I have tried this on Plone 3.3, Plone 4 and Plone 5.

It is automatically tested by Travis on Plone 4.3, 5.0, and 5.1, all on Python 2.7.

Authors

Maurits van Rees

Changelog

1.9.0 (2018-09-25)

  • Catch TypeError when getting object for brain. Can happen when an object that used to be referenceable is no longer referenceable. Fixes issue #19. [maurits]

  • Disable CSRF protection. Fixes issue #17. [maurits]

  • Abort any transaction changes in dry run mode. There should not be any changes here anyway, but this makes sure. [maurits]

1.8.0 (2018-04-30)

  • No longer test on Plone 4.1 and 4.2 and on Python 2.6. [maurits]

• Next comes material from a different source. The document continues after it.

DFT results

r2SCAN+U predicts that ZnCo(PO4)(OH) (P-1) has an electric field gradient (EFG) Vzz at zinc nuclei of 6.85 ×10²¹ V/m², a Zn-site field-gradient asymmetry parameter of 0.60, a magnitude of the Zn quadrupole coupling constant of 20.2 MHz, a position of the highest-frequency peak in the zinc NQR spectrum of 5.71 MHz, an electric field gradient (EFG) Vzz at hydrogen nuclei of 3.82 ×10²¹ V/m² and a H-site field-gradient asymmetry parameter of 0.04. r2SCAN+U predicts that monoclinic Rb3Mn2PaO8 (C2, #5) has a NV (300 K) of 1.4e+20 cm^-3, an energy separation to the next valence band of the same spin of 0.23 eV and an energy separation between the spin-up and spin-down valence-band maxima of 1.65 eV. r²SCAN gives monoclinic Ni3Au2Zn4 (C2/m, #12) an E_f of -0.16 eV per atom. r²SCAN predicts that tetragonal Ca2Pt3CuSn4 (P-4m2, #115) has an imaginary part of the interband dielectric function at 0.5 eV of 72, an imaginary part of the interband dielectric function at 0.75 eV of 41, an imaginary part of the interband dielectric function at 1 eV of 26, an imaginary part of the interband dielectric function at 1.25 eV of 20, an imaginary part of the interband dielectric function at 1.5 eV of 18 and an imaginary part of the interband dielectric function at 2 eV of 13. r2SCAN+rVV10 predicts that monoclinic Tc2O3Cl4 (C2/m, #12) has a Fermi-level DOS projected onto Tc 4d orbitals (per eV per Tc atom) of 0.28, a Fermi-level DOS projected onto O 2p orbitals (per eV per O atom) of 0.11 and a Fermi-level DOS projected onto Cl 3p orbitals (per eV per Cl atom) of 0.020. r²SCAN predicts that hexagonal HoCo3B2 (P6/mmm, #191) has a R(450 nm) of 48 %, a R(550 nm) of 52 %, a R(633 nm) of 56 % and a R(650 nm) of 56 %. r2SCAN shifted to the HSE06 gap predicts that monoclinic ThTi2O6 (C2/c, #15) has a direct optical absorption onset E_onset at 1 μm⁻¹ of 5.06 eV, a calculated optical absorption onset relative to Eg of 0.15 eV, a direct optical absorption onset E_onset at 10 μm⁻¹ of 5.18 eV, an α at 589 nm (direct transitions only) of 0.00 per μm and an ideal solar cell efficiency for a 0.5 μm thick absorber with direct absorption only of 0.0 %. r²SCAN predicts that tetragonal SrAuSn3 (I4mm, #107) has a DOS at the Fermi level (SOC included) of 0.26 per eV per atom.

  • Catch KeyError and AttributeError for getPath in more cases. Fixes issue #14. [maurits]

1.7.2 (2017-09-18)

  • Added traceback info to help in case of problems. [maurits]

1.7.1 (2017-03-07)

  • Tested for compatibility on Plone 4.0 through 5.1. [hvelarde]

  • Ignore non existing catalogs. Plone 5 does not always have a uid_catalog or reference_catalog. Fixes issue #5. [maurits]

1.7 (2017-03-03)

  • Don’t look for non unique ids in the reference_catalog. It looks like it is normal there. At least, on one Plone 4.3 site the code keeps creating several new uids every time I run it. [maurits]

  • Don’t complain about brains in reference_catalog where getObject returns None. This happens for content without apparent problems. [maurits]

1.6 (2016-08-23)

  • Do not complain about brains in uid_catalog that are references. When their path points to ...at_references/<uid of brain> then this is normal. I started wondering about a site that had more than 20 thousand problems reported this way. [maurits]

1.5 (2015-07-31)

  • Remove all items that have the portal_factory folder in their path. [maurits]

1.4 (2014-05-12)

  • Catch KeyErrors when getting the path of a brain. [maurits]

1.3 (2013-09-02)

  • Give less confusing message for comments that inherit the UID of their parent. It sounded too much like an error. [maurits]

1.2 (2012-06-04)

  • Improved the cleanup of non unique uids. [maurits]

1.1 (2012-05-14)

  • When doing an reindexObject, only reindex the UID. [maurits]

1.0 (2012-04-27)

  • Initial release [maurits]